The best strategy for a malicious person might in fact be to allow generating plants to get back on line and then trip them through loss of load again, as this offers the potential to create mechanical and electrical damage.

The government of Venezuela have claimed that the US are currently doing this to them in an effort to reduce support for Maduro and contribute to his overthrow. I won't comment on whether or not that may actually be taking place, but this is exactly the most likely sort of scenario under which an attack on a grid might be employed.

The recent Norsk Hydro incident is another example, although in this case it appears to be motivated by a straightforward attempt at criminal extortion.

I would suggest that the only thing that is going to produce any sort of improvement is to hold the boards of directors of all utilities and major industries personally accountable for ensuring that the businesses under their direction take adequate measures, including providing adequate budgets (as opposed to the usual PR platitudes) to see that it happens.

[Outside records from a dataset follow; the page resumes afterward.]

Simulation summary

Compound	Symmetry	Case	Method	Remark	Volume [Å³/atom]	observed
MgCu2SiSe2Te2	Fmm2	-	PET-OMat-S+D3(BJ) (machine-learned potential)	-	24.1	-
AgCuGa2Se4	I-42m	-	AM05+U	-	23.1	-
CF5NS2	P-1	at p = 4 GPa	r2SCAN+D3(BJ)	-	12.2	CF5NS2 (P-1) at ambient pressure: volume 15.72 Å³/atom (diffraction)
Cd7MgSSe7	P3m1	(0001)-plane biaxial strain: -0.5%	PET-OMAD-S+D3(BJ) (machine-learned potential)	-	26.5	-
YHBrI	P63mc	-	LDA	-	22.6	-
HInO2	R3m	-	HSE06	-	11.1	HInO2 (Pmn21): volume 9.80 Å³/atom (diffraction)
CrB-type vanadium monoboride	-	-	r²SCAN	-	9.0	volume 9.43 Å³/atom (diffraction)
InTlH2S2	P-1	-	MACE-MPA-0+D3(BJ) (machine-learned potential)	doubtful: it relaxed to a cell whose proportions differ from the given one's by over 8%	25.2	-
Ba3SrSbBr5	Imm2	-	PBEsol	doubtful: two programs disagree under PBEsol	38.9	-
NbCuNi6	Cmmm	-3% biaxial strain in the (001) plane	r2SCAN+SOC	-	11.1	-
AlNi2AgO4	I-42m	(110)-plane biaxial strain: +2.4%	HSE06	-	12.0	-
Zn3HgS3Se	Pm	-	r²SCAN	-	21.8	-
IrRhMo2	Pmmm	-	PET-OMAD-S (machine-learned potential)	-	14.4	-
CuAuV2O6	R3	-	PBEsol	doubtful: it relaxed to a cell whose proportions differ from the given one's by over 8%	10.8	-
Si4C3Ge	P-43m	(001)-plane biaxial strain: +1.5%	LDA	-	12.5	-
RhGeO4	Cmmm	-	HSE06	-	9.8	-
NbZrHf2N4	P-6m2	-	r²SCAN	-	11.5	-
RaSrSTe	R3m	+2% uniaxial strain along [0001]	MS-B86bl	-	37.9	-
AlIn3N3P	Cm	-	Hartree-Fock	-	16.3	-
RhIrTi4	P4/mmm	-	PBEsol	-	14.9	-
Ga2CuPd3	P4/mmm	-	HSE06	-	14.1	-
NiAu	Pm-3m	-	MACE-MPA-0 (machine-learned potential)	-	14.5	-
Zn5S2Se3	Imm2	-	PBEsol	-	21.0	-
Cd5SSe2Te2	R3m	-	PBEsol	-	29.7	-
zirconium digermanide	Fddd	-	MACE-MPA-0 (machine-learned potential)	-	18.0	ZrGe2 (Cmcm): volume 17.78 Å³/atom (diffraction)
LiYSTe	R-3m	-	HSE12	-	24.8	-
SnScIO6	P312	(0001)-plane biaxial strain: +1.2%	PET-OMat-S (machine-learned potential)	-	14.9	-
CdZnSSe	Cm	(001)-plane biaxial strain: +1%	r²SCAN	-	24.2	-
ZnCo4Sc	F-43m	-	r²SCAN	-	12.9	-
cooperite (platinum(II) sulfide)	-	+2% [100] uniaxial strain	r²SCAN	-	18.9	unstrained PtS (P42/mmc): volume 18.36 Å³/atom (diffraction)
BaMgBO3F	P-6	-	MS1	-	13.6	-
PtSi3C3Sn	Pm	-	PET-OMAD-S (machine-learned potential)	-	13.5	-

The answer to stop a disruption of the power grid is simple, take the power grid off the internet,
the only reason the grid uses the internet is to save money on cabling
 

Goatman

ADC
Book Reviewer
...and although allied this is slightly off the thread topic - but worth a swift scan:

The New German Question

THE GATHERING STORM
If one were devising a formula to drive Europe and Germany back to some new version of their past, one could hardly do a better job than what U.S. President Donald Trump is doing now. Overtly hostile to the EU, the Trump administration is encouraging the renationalization of Europe, as Secretary of State Mike Pompeo did in Brussels at the end of 2018, when he gave a speech touting the virtues of the nation-state. In the European struggle that has pitted liberals against illiberals and internationalists against nationalists, the Trump administration has placed its thumb on the scales in favor of the two latter groups. It has criticized the leaders of the European center-right and center-left, from German Chancellor Angela Merkel to French President Emmanuel Macron to British Prime Minister Theresa May, while embracing the leaders of the populist illiberal right, from Viktor Orban in Hungary to Marine Le Pen in France to Matteo Salvini in Italy to Jaroslaw Kaczynski in Poland. It was in Germany, of all places, where the U.S. ambassador, Richard Grenell, expressed in an interview the desire to “empower” Europe’s “conservatives,” by which he did not mean the traditional German right-of-center party of Merkel.

Besides encouraging right-wing nationalism and the dissolution of pan-European institutions, the Trump administration has turned against the global free-trade regime that undergirds European and German political stability. The president himself has specifically targeted Germany, complaining of its large trade surplus and threatening a tariff war against German automobiles in addition to the tariffs already imposed on European steel and aluminum. Imagine what the effects of even greater pressure and confrontation might be: a downturn in the German economy and, with it, the return of resentful nationalism and political instability. Now imagine that Greece, Italy, and other weak European economies were teetering and in need of further German bailouts that might not be forthcoming. The result would be the reemergence of the economic nationalism and bitter divisions of the past. Add to this the growing doubts about the U.S. security guarantee that Trump has deliberately fanned, along with his demands for increased defense spending in Germany and the rest of Europe. American policy seems bent on creating the perfect European storm.